And this is what I'm getting for the print_r:

SELECT * FROM habases WHERE gender=''

[PFMaBiSmAd]

The data parameter needs to be in the form of a key/value -

 

data: key1=value1

 

For your code, this should work -

 

data: "gender=" + gender,

[Tenaciousmug]

Oops forgot to fix that.

But it still doesn't work. That's why it was like that because I was trying everything possible. :/

Does the page actually have to load or is it possible to show part of the page that was hidden after clicking a button and passing a value?

[jcbones]

But here is the PHP inside the #rest table:

 

PHP does NOT reside in a table, or any other element for that matter.  IT is strictly server side.  Ajax MUST submit the form to a PHP page, then retrieve the results.

 

You should put your PHP code in a separate file, and send the ajax request to that file. You then use javascript to populate the #rest table, then you show that table on the page.  Simply hiding the table on page load, and then requesting to show it, will not show the appropriate table, because you haven't chosen the gender yet.  In order for AJAX to work, you MUST separate the scripts, you cannot call half a page from the server.

[kenrbnsn]

The PHP code doesn't have to be in a separate file. It can be in the same file, but once the part of the script that gets invoked via AJAX executes, an exit() must be executed. I do that all the time.

 

Ken

[jcbones]

The PHP code doesn't have to be in a separate file. It can be in the same file, but once the part of the script that gets invoked via AJAX executes, an exit() must be executed. I do that all the time.

 

Ken

 

I never thought about that, Ken.  Although, I can see how that would work.  My post was made to late at night. ,with the opinion that the OP needs to rethink how AJAX works.

=-=-=

→ **Work order 1**:
List every different username that appears in square brackets in the forum thread about PHP and AJAX, giving each one once.
→ **Work order 2**:
Use the forum thread about PHP and AJAX to answer these questions in full sentences.
(a) Which table name follows FROM in the SELECT statement?
(b) What form does PFMaBiSmAd say the data parameter needs to be in?
(c) According to kenrbnsn, what must be executed once the part of the script invoked via AJAX executes?

=-=-=

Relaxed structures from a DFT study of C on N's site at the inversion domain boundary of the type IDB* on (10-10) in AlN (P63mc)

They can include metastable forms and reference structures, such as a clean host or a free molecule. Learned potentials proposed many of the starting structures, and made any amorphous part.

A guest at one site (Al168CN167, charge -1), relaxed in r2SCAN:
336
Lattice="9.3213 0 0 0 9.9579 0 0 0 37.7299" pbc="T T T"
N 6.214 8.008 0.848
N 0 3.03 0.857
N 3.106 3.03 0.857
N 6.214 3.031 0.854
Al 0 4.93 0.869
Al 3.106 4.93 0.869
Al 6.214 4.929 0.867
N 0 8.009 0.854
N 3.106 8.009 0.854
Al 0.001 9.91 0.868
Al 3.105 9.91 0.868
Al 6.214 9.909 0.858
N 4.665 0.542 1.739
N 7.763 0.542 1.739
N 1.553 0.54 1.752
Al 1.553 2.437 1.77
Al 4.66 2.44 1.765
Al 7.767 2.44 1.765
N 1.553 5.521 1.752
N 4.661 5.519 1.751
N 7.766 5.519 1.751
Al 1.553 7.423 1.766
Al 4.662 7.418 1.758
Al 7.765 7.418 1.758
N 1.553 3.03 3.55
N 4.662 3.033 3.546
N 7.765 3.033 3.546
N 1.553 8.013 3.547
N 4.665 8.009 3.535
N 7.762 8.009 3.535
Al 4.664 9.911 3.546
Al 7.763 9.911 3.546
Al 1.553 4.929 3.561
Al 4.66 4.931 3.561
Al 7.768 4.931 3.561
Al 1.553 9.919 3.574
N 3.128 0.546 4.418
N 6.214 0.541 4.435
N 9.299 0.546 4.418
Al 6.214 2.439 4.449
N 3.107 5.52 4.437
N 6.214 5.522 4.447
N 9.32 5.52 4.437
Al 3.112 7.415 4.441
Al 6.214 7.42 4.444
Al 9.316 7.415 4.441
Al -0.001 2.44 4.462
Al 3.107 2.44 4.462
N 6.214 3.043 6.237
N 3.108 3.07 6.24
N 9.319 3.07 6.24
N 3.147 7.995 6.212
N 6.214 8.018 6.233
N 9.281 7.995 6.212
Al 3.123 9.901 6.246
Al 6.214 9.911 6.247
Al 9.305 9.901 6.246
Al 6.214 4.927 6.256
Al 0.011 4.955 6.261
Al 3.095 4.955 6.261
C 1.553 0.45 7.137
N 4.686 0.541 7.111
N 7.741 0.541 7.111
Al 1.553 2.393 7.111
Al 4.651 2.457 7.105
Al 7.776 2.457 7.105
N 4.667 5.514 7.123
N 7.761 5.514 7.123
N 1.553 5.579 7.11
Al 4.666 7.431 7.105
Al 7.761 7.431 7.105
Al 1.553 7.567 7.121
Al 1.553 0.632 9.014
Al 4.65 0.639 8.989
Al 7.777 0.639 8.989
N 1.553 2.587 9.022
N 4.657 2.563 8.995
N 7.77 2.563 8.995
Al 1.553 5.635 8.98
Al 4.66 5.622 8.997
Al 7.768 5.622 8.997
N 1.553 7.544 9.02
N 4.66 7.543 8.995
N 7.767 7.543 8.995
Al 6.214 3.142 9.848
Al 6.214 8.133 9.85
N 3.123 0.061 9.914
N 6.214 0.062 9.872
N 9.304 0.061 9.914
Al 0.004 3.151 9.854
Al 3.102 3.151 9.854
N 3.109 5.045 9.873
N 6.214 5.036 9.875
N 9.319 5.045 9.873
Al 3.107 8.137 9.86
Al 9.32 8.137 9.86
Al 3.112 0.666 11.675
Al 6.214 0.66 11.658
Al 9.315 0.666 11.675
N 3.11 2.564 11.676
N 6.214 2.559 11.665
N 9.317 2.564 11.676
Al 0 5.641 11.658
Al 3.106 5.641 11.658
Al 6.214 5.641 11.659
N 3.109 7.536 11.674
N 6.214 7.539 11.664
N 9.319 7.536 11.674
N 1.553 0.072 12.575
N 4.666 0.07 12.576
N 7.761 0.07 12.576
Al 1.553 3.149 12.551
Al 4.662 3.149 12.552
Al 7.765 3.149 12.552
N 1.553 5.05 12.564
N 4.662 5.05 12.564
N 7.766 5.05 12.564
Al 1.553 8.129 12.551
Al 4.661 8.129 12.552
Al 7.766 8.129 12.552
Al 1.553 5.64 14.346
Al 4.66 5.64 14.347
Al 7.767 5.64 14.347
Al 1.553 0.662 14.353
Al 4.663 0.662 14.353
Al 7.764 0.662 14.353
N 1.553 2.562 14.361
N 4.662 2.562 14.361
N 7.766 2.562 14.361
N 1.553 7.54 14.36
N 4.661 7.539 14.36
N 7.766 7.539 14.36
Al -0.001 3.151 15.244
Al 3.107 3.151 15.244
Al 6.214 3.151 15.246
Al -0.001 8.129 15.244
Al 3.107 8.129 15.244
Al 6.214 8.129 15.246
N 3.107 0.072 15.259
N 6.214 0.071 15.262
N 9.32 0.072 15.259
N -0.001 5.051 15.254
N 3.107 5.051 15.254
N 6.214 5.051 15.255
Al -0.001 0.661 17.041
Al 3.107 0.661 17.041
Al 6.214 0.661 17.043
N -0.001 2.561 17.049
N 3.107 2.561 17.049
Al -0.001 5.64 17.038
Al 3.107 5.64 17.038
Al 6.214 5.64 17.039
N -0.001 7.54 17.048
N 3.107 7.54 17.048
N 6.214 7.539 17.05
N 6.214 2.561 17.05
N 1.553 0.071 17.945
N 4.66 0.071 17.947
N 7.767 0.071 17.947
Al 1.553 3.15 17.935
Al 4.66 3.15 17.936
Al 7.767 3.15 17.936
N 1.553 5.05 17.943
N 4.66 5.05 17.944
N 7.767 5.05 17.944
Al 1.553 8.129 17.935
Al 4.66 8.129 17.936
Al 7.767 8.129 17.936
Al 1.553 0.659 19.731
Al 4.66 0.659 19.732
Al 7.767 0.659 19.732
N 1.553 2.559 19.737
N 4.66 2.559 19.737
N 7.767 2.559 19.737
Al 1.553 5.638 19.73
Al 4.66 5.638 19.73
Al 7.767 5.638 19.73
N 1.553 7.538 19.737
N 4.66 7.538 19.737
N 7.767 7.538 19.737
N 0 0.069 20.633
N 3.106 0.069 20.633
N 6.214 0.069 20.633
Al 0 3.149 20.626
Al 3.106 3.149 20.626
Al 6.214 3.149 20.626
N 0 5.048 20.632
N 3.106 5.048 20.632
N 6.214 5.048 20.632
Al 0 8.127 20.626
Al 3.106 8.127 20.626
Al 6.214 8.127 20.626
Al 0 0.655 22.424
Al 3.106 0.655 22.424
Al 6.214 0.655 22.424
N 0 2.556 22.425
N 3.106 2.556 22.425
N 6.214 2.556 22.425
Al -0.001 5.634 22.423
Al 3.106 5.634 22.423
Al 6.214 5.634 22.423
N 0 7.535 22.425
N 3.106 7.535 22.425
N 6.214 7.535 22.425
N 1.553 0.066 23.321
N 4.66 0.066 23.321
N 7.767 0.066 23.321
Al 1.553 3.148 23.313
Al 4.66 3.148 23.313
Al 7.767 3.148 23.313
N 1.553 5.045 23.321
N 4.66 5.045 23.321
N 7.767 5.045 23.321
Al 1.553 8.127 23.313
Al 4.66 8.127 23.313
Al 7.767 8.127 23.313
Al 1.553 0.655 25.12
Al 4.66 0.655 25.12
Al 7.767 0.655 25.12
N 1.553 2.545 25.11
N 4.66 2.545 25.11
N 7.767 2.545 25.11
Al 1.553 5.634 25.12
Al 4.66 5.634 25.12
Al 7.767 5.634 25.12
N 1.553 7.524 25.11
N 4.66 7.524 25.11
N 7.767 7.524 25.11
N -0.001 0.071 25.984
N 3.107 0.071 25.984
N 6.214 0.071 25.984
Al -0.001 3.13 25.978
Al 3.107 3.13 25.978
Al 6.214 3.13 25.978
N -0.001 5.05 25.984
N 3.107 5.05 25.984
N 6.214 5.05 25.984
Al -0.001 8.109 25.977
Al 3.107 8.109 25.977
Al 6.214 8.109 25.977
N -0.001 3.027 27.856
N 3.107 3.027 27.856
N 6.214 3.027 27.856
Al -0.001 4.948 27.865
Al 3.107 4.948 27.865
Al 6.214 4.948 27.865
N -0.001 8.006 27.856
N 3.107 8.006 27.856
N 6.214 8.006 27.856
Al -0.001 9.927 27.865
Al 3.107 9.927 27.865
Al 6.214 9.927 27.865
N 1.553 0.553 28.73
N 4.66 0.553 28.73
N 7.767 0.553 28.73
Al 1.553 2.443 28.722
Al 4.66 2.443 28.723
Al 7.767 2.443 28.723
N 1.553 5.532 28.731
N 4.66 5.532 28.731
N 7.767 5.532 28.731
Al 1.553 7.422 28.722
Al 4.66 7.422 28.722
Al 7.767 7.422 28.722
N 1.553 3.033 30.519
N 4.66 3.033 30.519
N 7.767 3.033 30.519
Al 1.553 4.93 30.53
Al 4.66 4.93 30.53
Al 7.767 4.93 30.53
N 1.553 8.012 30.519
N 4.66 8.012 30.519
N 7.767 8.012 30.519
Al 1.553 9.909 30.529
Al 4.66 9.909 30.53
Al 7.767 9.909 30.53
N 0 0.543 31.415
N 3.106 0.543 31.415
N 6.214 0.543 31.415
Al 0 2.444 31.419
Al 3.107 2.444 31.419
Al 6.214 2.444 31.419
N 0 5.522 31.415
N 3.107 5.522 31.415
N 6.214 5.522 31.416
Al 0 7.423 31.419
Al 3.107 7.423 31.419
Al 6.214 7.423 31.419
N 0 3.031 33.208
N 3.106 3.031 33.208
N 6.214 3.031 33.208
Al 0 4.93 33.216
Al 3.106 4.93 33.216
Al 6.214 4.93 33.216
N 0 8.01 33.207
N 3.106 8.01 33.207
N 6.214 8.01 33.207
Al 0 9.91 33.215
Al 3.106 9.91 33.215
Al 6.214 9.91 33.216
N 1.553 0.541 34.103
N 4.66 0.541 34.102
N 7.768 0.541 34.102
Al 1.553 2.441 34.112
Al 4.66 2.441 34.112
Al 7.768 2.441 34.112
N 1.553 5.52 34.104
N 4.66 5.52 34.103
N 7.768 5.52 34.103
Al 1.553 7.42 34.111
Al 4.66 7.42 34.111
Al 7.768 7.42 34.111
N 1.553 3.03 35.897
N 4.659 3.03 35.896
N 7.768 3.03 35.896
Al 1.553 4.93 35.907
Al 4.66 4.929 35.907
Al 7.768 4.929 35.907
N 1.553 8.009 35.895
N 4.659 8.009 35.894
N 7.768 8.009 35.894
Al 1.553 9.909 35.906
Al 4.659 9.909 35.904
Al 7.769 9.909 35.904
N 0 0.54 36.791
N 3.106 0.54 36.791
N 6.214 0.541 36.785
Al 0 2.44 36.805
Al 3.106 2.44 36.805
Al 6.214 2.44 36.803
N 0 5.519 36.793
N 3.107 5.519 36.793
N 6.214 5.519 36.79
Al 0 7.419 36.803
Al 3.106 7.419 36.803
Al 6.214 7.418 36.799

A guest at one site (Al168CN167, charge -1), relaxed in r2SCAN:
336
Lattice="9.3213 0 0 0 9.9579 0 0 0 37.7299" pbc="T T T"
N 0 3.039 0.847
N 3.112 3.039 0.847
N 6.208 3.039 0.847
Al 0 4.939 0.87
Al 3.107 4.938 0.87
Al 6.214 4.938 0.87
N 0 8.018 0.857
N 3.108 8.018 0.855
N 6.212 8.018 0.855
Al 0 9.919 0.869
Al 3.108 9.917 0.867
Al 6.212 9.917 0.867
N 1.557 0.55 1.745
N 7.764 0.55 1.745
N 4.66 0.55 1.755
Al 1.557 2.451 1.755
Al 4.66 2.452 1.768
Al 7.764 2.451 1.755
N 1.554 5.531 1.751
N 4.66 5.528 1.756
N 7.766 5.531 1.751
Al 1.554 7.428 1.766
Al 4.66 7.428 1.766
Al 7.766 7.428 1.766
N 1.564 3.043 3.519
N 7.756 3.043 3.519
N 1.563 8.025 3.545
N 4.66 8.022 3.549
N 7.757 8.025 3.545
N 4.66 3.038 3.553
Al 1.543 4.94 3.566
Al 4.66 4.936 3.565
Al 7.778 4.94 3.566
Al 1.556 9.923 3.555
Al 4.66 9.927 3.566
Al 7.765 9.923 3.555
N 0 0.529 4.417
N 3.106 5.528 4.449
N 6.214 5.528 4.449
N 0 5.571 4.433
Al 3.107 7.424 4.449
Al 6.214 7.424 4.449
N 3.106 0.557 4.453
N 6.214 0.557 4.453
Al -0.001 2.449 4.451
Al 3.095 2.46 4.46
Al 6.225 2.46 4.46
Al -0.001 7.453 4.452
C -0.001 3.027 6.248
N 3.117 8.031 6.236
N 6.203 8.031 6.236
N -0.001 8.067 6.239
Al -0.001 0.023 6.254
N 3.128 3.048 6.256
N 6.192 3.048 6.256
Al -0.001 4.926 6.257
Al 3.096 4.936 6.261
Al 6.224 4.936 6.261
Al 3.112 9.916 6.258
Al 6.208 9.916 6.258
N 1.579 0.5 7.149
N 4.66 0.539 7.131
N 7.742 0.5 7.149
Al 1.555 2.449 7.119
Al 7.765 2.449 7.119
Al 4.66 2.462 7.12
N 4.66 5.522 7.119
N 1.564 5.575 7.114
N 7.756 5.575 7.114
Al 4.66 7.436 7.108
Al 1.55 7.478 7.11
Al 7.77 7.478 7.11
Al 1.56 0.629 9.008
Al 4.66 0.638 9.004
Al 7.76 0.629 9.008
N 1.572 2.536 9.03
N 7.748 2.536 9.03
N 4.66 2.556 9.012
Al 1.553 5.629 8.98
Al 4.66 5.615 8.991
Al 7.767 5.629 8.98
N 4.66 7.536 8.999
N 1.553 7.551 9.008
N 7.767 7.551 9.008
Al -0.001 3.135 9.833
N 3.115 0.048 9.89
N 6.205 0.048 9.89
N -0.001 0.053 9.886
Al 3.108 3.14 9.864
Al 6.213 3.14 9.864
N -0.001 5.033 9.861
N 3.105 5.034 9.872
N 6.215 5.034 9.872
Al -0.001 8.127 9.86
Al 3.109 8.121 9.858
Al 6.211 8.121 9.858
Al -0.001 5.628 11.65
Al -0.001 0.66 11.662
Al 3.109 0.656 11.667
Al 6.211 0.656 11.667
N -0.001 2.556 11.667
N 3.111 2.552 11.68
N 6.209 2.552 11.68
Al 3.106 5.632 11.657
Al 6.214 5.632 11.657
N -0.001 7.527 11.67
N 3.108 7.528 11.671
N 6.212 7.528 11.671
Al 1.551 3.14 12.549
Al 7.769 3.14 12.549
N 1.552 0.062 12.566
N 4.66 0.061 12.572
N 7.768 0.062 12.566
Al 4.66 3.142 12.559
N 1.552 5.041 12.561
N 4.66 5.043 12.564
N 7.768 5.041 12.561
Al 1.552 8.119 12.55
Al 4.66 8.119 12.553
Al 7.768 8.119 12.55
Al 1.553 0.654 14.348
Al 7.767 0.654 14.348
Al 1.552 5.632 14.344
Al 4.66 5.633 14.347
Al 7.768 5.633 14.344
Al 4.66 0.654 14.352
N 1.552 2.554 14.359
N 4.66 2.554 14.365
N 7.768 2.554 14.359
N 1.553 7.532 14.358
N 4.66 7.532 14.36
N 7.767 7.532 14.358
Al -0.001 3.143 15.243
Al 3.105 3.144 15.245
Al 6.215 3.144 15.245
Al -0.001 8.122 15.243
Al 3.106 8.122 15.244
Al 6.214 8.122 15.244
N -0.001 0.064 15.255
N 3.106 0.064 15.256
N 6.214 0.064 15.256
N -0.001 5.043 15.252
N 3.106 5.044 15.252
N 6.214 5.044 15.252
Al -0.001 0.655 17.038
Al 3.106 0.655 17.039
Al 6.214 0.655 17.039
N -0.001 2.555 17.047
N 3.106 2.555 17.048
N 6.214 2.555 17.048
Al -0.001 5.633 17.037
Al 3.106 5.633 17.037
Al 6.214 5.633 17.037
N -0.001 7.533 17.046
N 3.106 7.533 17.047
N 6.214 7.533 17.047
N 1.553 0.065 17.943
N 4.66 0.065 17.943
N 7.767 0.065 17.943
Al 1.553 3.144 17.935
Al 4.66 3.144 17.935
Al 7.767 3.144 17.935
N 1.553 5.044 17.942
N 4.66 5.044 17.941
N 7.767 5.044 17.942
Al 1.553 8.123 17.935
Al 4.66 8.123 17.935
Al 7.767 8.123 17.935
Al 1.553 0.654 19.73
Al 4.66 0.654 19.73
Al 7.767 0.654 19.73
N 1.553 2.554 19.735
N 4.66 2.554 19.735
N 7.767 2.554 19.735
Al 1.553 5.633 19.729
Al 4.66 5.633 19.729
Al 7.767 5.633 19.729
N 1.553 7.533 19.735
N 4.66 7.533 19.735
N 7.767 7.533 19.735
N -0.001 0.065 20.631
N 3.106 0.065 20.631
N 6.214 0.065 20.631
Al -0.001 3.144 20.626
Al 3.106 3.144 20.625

=-=-=

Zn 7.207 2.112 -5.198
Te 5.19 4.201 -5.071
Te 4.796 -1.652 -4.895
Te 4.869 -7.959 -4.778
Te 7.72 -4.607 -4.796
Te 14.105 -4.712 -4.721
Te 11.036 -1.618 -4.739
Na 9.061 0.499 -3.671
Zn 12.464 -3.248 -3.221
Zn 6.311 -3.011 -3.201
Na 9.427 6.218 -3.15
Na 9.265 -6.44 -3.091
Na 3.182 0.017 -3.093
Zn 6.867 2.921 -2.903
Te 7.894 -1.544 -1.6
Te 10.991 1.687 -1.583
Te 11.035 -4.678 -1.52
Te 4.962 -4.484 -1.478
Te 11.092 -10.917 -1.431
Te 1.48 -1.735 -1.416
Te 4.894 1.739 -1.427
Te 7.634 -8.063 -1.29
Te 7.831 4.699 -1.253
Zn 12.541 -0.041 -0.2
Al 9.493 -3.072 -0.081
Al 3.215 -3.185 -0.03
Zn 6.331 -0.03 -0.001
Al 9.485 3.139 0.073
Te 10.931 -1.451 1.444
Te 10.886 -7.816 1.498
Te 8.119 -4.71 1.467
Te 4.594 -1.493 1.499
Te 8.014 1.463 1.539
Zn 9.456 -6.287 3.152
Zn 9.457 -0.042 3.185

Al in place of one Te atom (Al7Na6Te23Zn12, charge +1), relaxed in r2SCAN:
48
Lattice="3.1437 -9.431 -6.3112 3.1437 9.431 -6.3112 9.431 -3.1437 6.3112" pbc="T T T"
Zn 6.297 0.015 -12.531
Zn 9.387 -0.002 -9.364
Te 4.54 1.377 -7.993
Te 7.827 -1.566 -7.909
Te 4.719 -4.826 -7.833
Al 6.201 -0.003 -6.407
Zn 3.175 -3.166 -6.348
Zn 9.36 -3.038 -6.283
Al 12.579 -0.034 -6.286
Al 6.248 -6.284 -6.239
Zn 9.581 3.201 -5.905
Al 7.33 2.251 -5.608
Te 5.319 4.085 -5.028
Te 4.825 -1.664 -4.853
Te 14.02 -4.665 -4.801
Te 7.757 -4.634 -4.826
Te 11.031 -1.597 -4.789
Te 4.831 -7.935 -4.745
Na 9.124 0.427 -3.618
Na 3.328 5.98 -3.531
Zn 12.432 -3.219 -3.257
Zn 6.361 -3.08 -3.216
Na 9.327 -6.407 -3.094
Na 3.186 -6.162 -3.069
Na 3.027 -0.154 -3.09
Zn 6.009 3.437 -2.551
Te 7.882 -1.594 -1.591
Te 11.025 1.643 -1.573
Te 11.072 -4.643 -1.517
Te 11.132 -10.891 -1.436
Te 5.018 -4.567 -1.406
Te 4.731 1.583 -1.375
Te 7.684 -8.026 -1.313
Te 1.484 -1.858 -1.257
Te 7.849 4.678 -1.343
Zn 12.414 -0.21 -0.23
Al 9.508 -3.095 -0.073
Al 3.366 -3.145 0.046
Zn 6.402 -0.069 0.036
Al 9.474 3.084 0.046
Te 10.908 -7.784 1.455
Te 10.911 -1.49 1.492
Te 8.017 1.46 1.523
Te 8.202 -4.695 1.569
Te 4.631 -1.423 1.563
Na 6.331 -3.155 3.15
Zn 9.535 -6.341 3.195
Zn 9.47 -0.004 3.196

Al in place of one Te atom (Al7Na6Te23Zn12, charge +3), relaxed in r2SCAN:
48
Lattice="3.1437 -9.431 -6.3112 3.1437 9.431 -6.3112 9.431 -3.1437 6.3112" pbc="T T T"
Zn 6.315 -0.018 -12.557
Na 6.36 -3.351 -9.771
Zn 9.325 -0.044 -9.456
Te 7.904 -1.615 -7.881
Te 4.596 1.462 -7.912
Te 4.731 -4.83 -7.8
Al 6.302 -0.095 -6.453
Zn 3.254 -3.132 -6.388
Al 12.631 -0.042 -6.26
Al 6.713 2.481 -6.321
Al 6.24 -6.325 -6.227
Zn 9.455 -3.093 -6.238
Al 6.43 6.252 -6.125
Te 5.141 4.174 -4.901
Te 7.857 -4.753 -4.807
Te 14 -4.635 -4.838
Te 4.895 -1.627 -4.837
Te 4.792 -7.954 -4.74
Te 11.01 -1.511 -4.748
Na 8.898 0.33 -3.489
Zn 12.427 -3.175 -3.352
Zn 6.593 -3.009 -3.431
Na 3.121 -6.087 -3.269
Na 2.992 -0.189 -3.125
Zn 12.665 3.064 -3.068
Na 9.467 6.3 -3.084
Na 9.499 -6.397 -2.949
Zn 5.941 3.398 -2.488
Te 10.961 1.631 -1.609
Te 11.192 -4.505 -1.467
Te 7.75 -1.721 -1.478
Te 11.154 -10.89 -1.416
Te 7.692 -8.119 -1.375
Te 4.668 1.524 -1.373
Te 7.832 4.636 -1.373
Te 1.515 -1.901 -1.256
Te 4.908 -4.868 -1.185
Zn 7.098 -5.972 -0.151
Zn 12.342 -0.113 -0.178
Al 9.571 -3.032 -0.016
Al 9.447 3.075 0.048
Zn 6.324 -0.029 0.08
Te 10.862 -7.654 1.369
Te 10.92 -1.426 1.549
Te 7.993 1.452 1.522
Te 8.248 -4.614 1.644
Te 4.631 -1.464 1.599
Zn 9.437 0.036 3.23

=-=-=

→ **Solution 1**:
The usernames are PFMaBiSmAd, Tenaciousmug, jcbones and kenrbnsn.

→ **Solution 2**:
(a) The table name that follows FROM is habases.
(b) The data parameter needs to be in the form of a key/value.
(c) An exit() must be executed.